A local woman wants to take country music back to its roots, and is hoping to do so in Nashville, Tenn., with the help of a Kickstarter project and local support.
Mandy Heinemann, an aspiring country artist from the tiny town of Walsh in Randolph County, seeks to make a four-song EP with the classic country feel she grew up with.
Heinemann started singing in front of people in second grade, but only because she didn’t know what a “solo” meant.
“I was always painfully shy,” she said. “The teacher asked me if I wanted to sing a solo, but I didn’t even know what that meant.”
Ever since that first performance, singing was a “bug that bit” for Heinemann.
She started performing at eight years old, and she always recognized that country music was calling.
Heinemann is all about classic country music with fiddles, steel guitars and a “honky-tonk feel.”
She is inspired by artists like George Jones, Connie Smith, Faron Young, Lynn Anderson, Ray Price and Loretta Lynn — all of whom she grew up listening to.
She sang with Belleville’s Avery Hill Band for a little over a year after her son and daughter were born.
“We did shows constantly, every weekend, all weekend,” she said. “I wanted to do something on my own and focus truly on country.”

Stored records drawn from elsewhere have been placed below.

DFT results

Task: estimate the GGA-PBEsol result for CaCdF4 (space group R-3m).
Answer: a 3.814 Å, cell parameter along the c axis 18.77 Å, crystal density 4.813 g/cm³, average distance from each atom to its closest neighbor 2.337 Å and min. internuclear distance 2.335 Å

Task: estimate the PBE+D3(BJ) result for the (100) surface plane of SnGeO4 (space group P-421m) (4.6-Å-thick slab) (remark: doubtful: it includes the strain energy of another functional's geometry).
Answer: surface energy σ 1.12 J m-2

Q: What does GGA-PBEsol give for C_N in yttrium indium nitride YInN2 (space group R-3m) (1 out of 14)?
A: The total spin magnetic moment of the cell is 0.998 μ_B and the highest spin moment of any atom is 0.242 μ_B.

Task: estimate the SevenNet-0 (machine-learned potential) result for In_Ga (next to 3 As and 1 P) in GaAlPAs (space group P3m1) (1 out of 8).
Answer: substitutional energy 0.54 eV

Task: estimate the r²SCAN result for Li2AlInSe4 (space group I-4).
Answer: mean atomic volume 24.7 A^3/atom

Q: What does PBE0@PBE give for the (010) surface plane of HZO (space group Pmmn) (5.4-Å-thick slab)?
A: The calculated minimum direct energy gap is 5.039 eV.

Q: What does GGA-PBE give for AgCuAs2Te2 (space group Pmn21)?
A: The a is 4.308 Å, the b-axis lattice constant is 12.81 Å, the cell parameter along the c axis is 5.996 Å, the crystal density is 5.784 g/cm³, the average distance from each atom to its closest neighbor is 2.533 Å and the min. internuclear distance is 2.410 Å.

Q: What does PW91 give for the (11-20) surface plane of scandium indium aluminum nitride ScInAlN3 (space group P3m1) (9.4-Å-thick slab)?
A: The ionization potential is 4.38 eV.

Q: What does PBE+D3(BJ) give for a sheet of TaSnS2Se2 (space group P2/m) (2 layers)?
A: The cleavage energy E_cl is 0.43 J m-2.

Task: estimate the GGA-PBEsol result for Ge substituting for P (site 1 of 6) in TaNbP2 (space group Cm) (16.7% Ge) (remark: doubtful).
Answer: density of states N(E) averaged over approximately E_F ± 0.4 eV 0.350 states/eV per atom

Task: estimate the PET-OMat-S (machine-learned potential) result for the scandium vanadium boride ScVB2 (space group P21/m).
Answer: wavenumber of the lowest-lying optical phonon at the Brillouin zone centre (negative if imaginary) 185.2 cm-1

Q: What does LDA give for the (010) surface plane of yttrium tantalate (space group P2/c) (10.7-Å-thick slab)?
A: The surface energy σ is 0.95 J m-2.

In the lab, unstrained La2O3 (P-3m1) shows a band gap of 5.4 eV (single crystal, optical absorption edge).
Q: What does r2SCAN+D3(BJ)-ATM give for La2O3 (space group C2/m) (under -4.5% of biaxial strain in the (11-20) plane)?
A: The calculated largest gap near E_F is 3.945 eV and the calculated E_LUMO − E_HOMO is 3.945 eV.

Measurements on Ta2O5 (phase not stated) find a formation enthalpy of -488.8 kcal/mol (298 K, combustion calorimetry).
Task: estimate the GGA-PBE result for tantalum pentoxide (space group Cmmm) (remark: doubtful: it includes the strain energy of another functional's geometry).
Answer: formation energy per atom -2.97 eV atom⁻¹

Q: What does GGA-PBE give for Pd2Au3Sb2Si3 (space group P2/m)?
A: The calculated band gap is 0.00 eV.

When Ga0.5In0.5As (alloy) is measured, the band gap is 0.8 eV (polycrystal, 100 K, direct, n = 5e16 to 2.5e18 cm-3, photoconductivity).
Task: estimate the r2SCAN+D3(BJ) result for Cd_Ga in CuPt-ordered InGaAs2 (space group R3m) (1 out of 7).
Answer: calculated largest gap near E_F 0.321 eV and calculated E_LUMO − E_HOMO 0.000 eV

Q: What does r2SCAN+D3(BJ)-ATM give for HfTi3Si3Ge (space group Pm)?
A: The density of states N(E) averaged over approximately E_F ± 0.4 eV is 0.359 states/eV per atom.

Q: What does HSE06@PBE give for an atomically thin sheet of Sn2GeSSe5 (space group Cm) (2-layer) (remark: doubtful)?
A: The EA is 5.34 eV.

Task: estimate the GGA-PBE result for the (100) surface plane of FeB-type zirconium monosilicide (7.0-Å-thick slab).
Answer: density of states N(E) averaged over approximately E_F ± 0.2 eV 0.573 states/eV per atom

Task: estimate the GGA-PBE result for tin antimonide (space group I-4m2).
Answer: formation energy per atom 0.04 eV atom⁻¹

Q: What does GGA-PBE give for the (100) surface plane of tin dioxide (space group I4/m) (10.8-Å-thick slab)?
A: The average distance from each atom to its closest neighbor is 2.062 Å, the slab thickness between the outermost nuclei is 10.48 Å and the min. internuclear distance is 2.019 Å.

Task: estimate the r2SCAN+D3(BJ) result for a sheet of Pb3GeI8.
Answer: EA 3.72 eV

Q: What does GGA-PBEsol give for neutral V_C (next to 2 Hf and 4 Ta) in hafnium tantalum carbide HfTaC2 (space group P4/mmm) (32-atom simulation cell)?
A: The density of states N(E) averaged over approximately E_F ± 0.4 eV is 0.243 states/eV per atom.

In the lab, AlN (wurtzite, P63mc) shows an electron affinity of 1.9 eV (298 K).
Q: What does GGA-PBE give for the (001) surface of AlN (space group Fm-3m) (12.2 Å film)?
A: The EA is 1.46 eV.

Task: estimate the GGA-PBE result for GeSi2N4 (space group Imma).
Answer: calculated largest gap near E_F 1.851 eV and calculated E_LUMO − E_HOMO 1.851 eV

Q: What does GGA-PBE give for the (11-20) surface plane of cadmium mercury sulfide CdHg2S3 (space group P3m1) (8.3-Å-thick slab) (remark: doubtful: it includes the strain energy of another functional's geometry)?
A: The surface energy σ is 0.20 J m-2.

Q: What does r²SCAN give for B_C (site 1 of 3) in niobium ruthenium aluminum carbide Nb4RuAlC2 (space group P-3m1) (8.33% B doping)?
A: The density of states N(E) averaged over approximately E_F ± 0.4 eV is 0.473 states/eV per atom.

Q: What does GGA-PBE give for the (001) surface plane of intermetallic Ru2Al3 (space group I4/mmm) (7.1-Å-thick slab) (remark: doubtful: it includes the strain energy of another functional's geometry)?
A: The surface energy σ is 1.36 J m-2.

In the lab, undoped GaSe (P63/mmc) shows a band gap of 2.0 eV.
Task: estimate the PBE+D3(BJ) result for Ge_Ga in beta-gallium selenide (space group P63/mmc) ((0001)-oriented, in-plane biaxial strain of -0.8%, 1 of 16 sites doped).
Answer: calculated largest gap near E_F 0.205 eV

Task: estimate the vdW-DF-cx result for the (100) surface plane of potassium magnesium antimonide KMgSb (space group P4/nmm) (14.5-Å-thick slab).
Answer: ionization potential 3.35 eV

Experiment gives bulk In2Ge2O7 (C2/m) a band gap of 4.43 eV.
Q: What does GGA-PBEsol give for the (110) surface plane of monoclinic indium germanate (16.0-Å-thick slab)?
A: The calculated band gap is 1.45 eV.

Task: estimate the r2SCAN+rVV10 result for the (010) surface of MgCd2Te3 (space group Imm2) (6.9 Å film) (remark: doubtful: it includes the strain energy of another functional's geometry).
Answer: surface energy σ 0.39 J m-2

Heinemann discovered she really liked blues and formed a band called Midnight Run.
“We were very successful locally and even did a parade here in Waterloo,” she said. “We did country, rock and blues.”
Although St. Louis has a bigger blues scene, Heinemann said Randolph County hadn’t seen much of it at all.

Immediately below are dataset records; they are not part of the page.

Simulation summary

Q: What does MACE-MPA-0 (machine-learned potential) give for trigonal manganese tin fluoride (Mn2SnF6) (P-31m, No. 162)?
A: The mean atomic volume is 16.2 A^3/atom.

Task: estimate the PET-MAD-S 1.6 (machine-learned potential) result for orthorhombic tantalum vanadium tungsten silicide (TaVWSi6) (Fmm2, No. 42).
Answer: mean atomic volume 13.4 A^3/atom

In experiments on WO3 (P4/nmm), the volume is 13.83 Å³/atom (diffraction).
Task: estimate the WC result for tetragonal tungstic oxide (P4/nmm, No. 129).
Answer: mean atomic volume 13.9 A^3/atom

Q: What does r2SCAN+D3(BJ)-ATM give for hexagonal ThCd2 intermetallic (P6/mmm, No. 191)?
A: The mean atomic volume is 25.1 A^3/atom.

Task: estimate the r²SCAN result for monoclinic Pt3Sn4 intermetallic (C2/m, No. 12).
Answer: mean atomic volume 20.9 A^3/atom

Heinemann said they played so much as a band that they kind of got burnt out.
“We’re still really good friends, but we don’t play together anymore,” she said.

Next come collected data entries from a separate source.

First-principles data

Ga4Te3Se in P3m1 (shear strain of +2.25% between the [0001] and [11-20] directions) was studied in DFT (LDA), where its total energy per atom referenced to zero strain equals 0.436 meV per atom and its τ_shear equals 0.219 GPa.
Within hybrid DFT (HSE06), ZnHg2MgTe4 in Pmm2 is found to have a heat of formation of -0.55 eV per atom.
Within DFT-PBEsol, KRbS5 in Cm is found to have a lowest q = 0 optical phonon frequency ν_opt (minus sign if imaginary) of 26.92 cm-1, an average electronic part of the relative permittivity of 3.700 and a mean long-wavelength refractive index of 1.923.
Within DD-RSH-CAM, TlAg2PBr6 in R-3 is found to have a theoretical electronic band gap of 3.19 eV.
Within DFT (r2SCAN), Sn2Ir2Mg in P-3m1 is found to have a cell parameter a of 4.470 Å, a lattice constant c of 5.433 Å, a D_calc of 11.41 g/cc, a mean nearest-neighbor separation of 2.688 Å, a smallest first-neighbour distance of tin of 2.674 Å and a maximum distance from Sn to its first-shell neighbors of 2.760 Å.
Within r2SCAN+D3(BJ)-ATM, In3Li in Pm-3m (remark: doubtful: the k-mesh, or the interpolation on it, may be too coarse) is found to have a mean density of states in a window of roughly ±0.2 eV centred on E_F of 0.398 states/eV per atom and an avg. Fermi velocity v_F of 11.77 10⁵ m/s.
Within HISS, NbBiO4 in Cmc2_1 is found to have an atomic volume of 13.7 Å³/atom. When NbBiO4 (P-1) is measured, the volume is 13.55 Å³/atom (diffraction).
ZnCdGe2SbP3 in P1 (external pressure of 8 GPa) was studied in DFT-PBEsol, where its atomic volume equals 20.8 Å³/atom.
AuPd3Fe2 in P4/mmm was studied in DFT-PBEsol, where its heat of formation equals -0.06 eV per atom.
Cu2MgGeTe4 in I-42m was studied in HISS, where its orientationally averaged effective hole mass (harmonic average) equals 0.241 m₀.
Al3NP2 in P3m1 (-3% biaxial strain parallel to (0001)) was studied in hybrid DFT (HSE06), where its cell parameter a equals 3.497 Å, its lattice constant c equals 9.088 Å, its D_calc equals 2.707 g/cc, its mean nearest-neighbor separation equals 2.104 Å, its smallest first-neighbour distance of aluminum equals 1.890 Å and its maximum distance from Al to its first-shell neighbors equals 2.338 Å.
Al8C2S7O in Cm was studied in hybrid DFT (HSE06), where its heat of formation equals -1.00 eV per atom.
Be3HgS3Te in R3m was studied in DFT (r2SCAN), where its mean density of states in a window of roughly ±0.2 eV centred on E_F equals 0.186 states/eV per atom.
Within TM, NiB in Pnma is found to have a heat of formation of -0.31 eV per atom. In the lab, NiB (orthorhombic, Cmcm) shows a formation enthalpy of -46.4 kJ/mol (298 K).
Within OFR2, NiIrV6 in Pm-3 is found to have an atomic volume of 12.9 Å³/atom.
Within PET-MAD-S 1.6 (machine-learned potential), BaSrMgB2S6 in Cm (-2% biaxial strain in the (100) plane) is found to have a total energy per atom referenced to zero strain of 6.259 meV per atom and a ⟨σ_∥⟩ (tension positive) of -2.367 GPa.
Within DFT-PBEsol, LaRu2In2B in P4/mmm (remark: without LO-TO splitting) is found to have a highest phonon wavenumber at q = 0 (without LO–TO splitting) of 488 cm-1.
LuTaO4 in I41/a was studied in DFT (LDA) (remark: doubtful: it includes the strain energy of another functional's geometry), where its heat of formation equals -3.60 eV per atom.
C49 HfSi2 in Cmcm was studied in r2SCAN+SOC, where its atomic volume equals 16.2 Å³/atom. In the lab, HfSi2 (Cmcm) shows a volume of 16.23 Å³/atom (diffraction).
Within DFT (r2SCAN), LuBaO6Br in P312 is found to have a theoretical electronic band gap of 1.60 eV.
Al3Ga5TeSe7 in P3m1 was studied in vdW-DF-cx, where its theoretical minimum direct band gap equals 0.546 eV.
AlGd3C in Pm-3m was studied in HSEsol, where its magnetization M equals 4.24 μ_B/atom.
HgPdTl2Br6 in C2/m (fixed Tl2PdHgCl6 cell) was studied in DFT-PBEsol, where its lowest q = 0 optical phonon frequency ν_opt (minus sign if imaginary) equals 30.03 cm-1.
Within DFT-PBEsol, PbCs2Cl2Br2 in I4/mmm is found to have a heat of formation of -1.64 eV per atom.
Within r2SCAN+SOC, ZnGa4P4S in R3m is found to have a heat of formation of -0.61 eV per atom.
NbRu2Cu in Fm-3m was studied in AM05+SOC, where its atomic volume equals 13.9 Å³/atom.
Cs2Cd2SSe2 in C2/m (+1% biaxial strain in the (100) plane) was studied in evGW@r2SCAN, where its theoretical electronic band gap equals 3.02 eV.
Within HSEsol, Hf4S3Se3Te2 in P3m1 is found to have a theoretical electronic band gap of 0.00 eV.
Zn2Ag4CaSr5 in C2/m was studied in SevenNet-0 (machine-learned potential), where its atomic volume equals 29.8 Å³/atom.
ZnSrC2O6 in R-3 (-0.75% biaxial strain parallel to (10-10)) was studied in DFT-PBEsol (remark: without LO-TO splitting), where its highest phonon wavenumber at q = 0 (without LO–TO splitting) equals 1409 cm-1.
Within DFT (r2SCAN), NaAlSi in P63/mmc is found to have a heat of formation of -0.05 eV per atom.
Within rMS-RPBEl, Zr6C2N in P-31m is found to have an atomic volume of 17.1 Å³/atom.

She went on to do some work on her own including recording demos at a studio in Sparta.
The producer at the studio, Gary Gordon, recommended she strike out on her own and record at the studio.
Since use of studios and producing is expensive, Heinemann was unsure of how it would all work.
Her father said he would love to have a CD of her singing, but getting something like that put together at a studio would cost thousands of dollars, she said.
“I didn’t really have any of my own material, but my sister writes,” she said. “We figured out we could put something together for my family and friends. That was all it was intended to be.”
The album was going to be mostly cover songs, along with a few Heinemann’s sister and cousin had written.
“About halfway through recording the album, (Gordon) told me it was turning out a lot better then he thought it would and he thought I could get some airplay,” she said. “I told him he was out of his mind.”
Turns out, he was right, because Heinemann’s music was played in seven different countries.
“It was a whirlwind from there,” she said. “I was on iTunes and Amazon, and in less than two months of the release of the CD, we had sold a little over 300 copies. I didn’t even expect to sell 12.”
Heinemann even had a review in Country Music People Magazine and was given three-and-a-half out of five stars.
“For a debut CD that was never supposed to be played anywhere but home, I was thrilled,” she said.
After that taste of success, Heinemann is striving for more.
She hopes to make a four-song EP in a Nashville studio, but needs $6,000 to take the first step.
“We’re looking at travel costs and the cost to actually make the CD like artwork, advertising and print,” she said.
Heinemann made a page on Kickstarter.com, a website that lets innovators of all kinds post their projects and dreams for people to view and possibly fund. There is a 60-day limit, and if she doesn’t reach her goal by April 19 at 6 p.m., the money raised disappears.
With a little more than 20 days to go, Heinemann is hoping to spread the word to make her dream come true of making classic country music where it first started.
“I want that Ray Price sound,” she said. “Old country needs to make a comeback.”
To help her and pledge a donation, visit her Facebook page at www.facebook.com/HeinemannMandy and follow the links to the Kickstarter page.
“It’s really exciting to think that I could do this,” she said. “But it’s expensive.”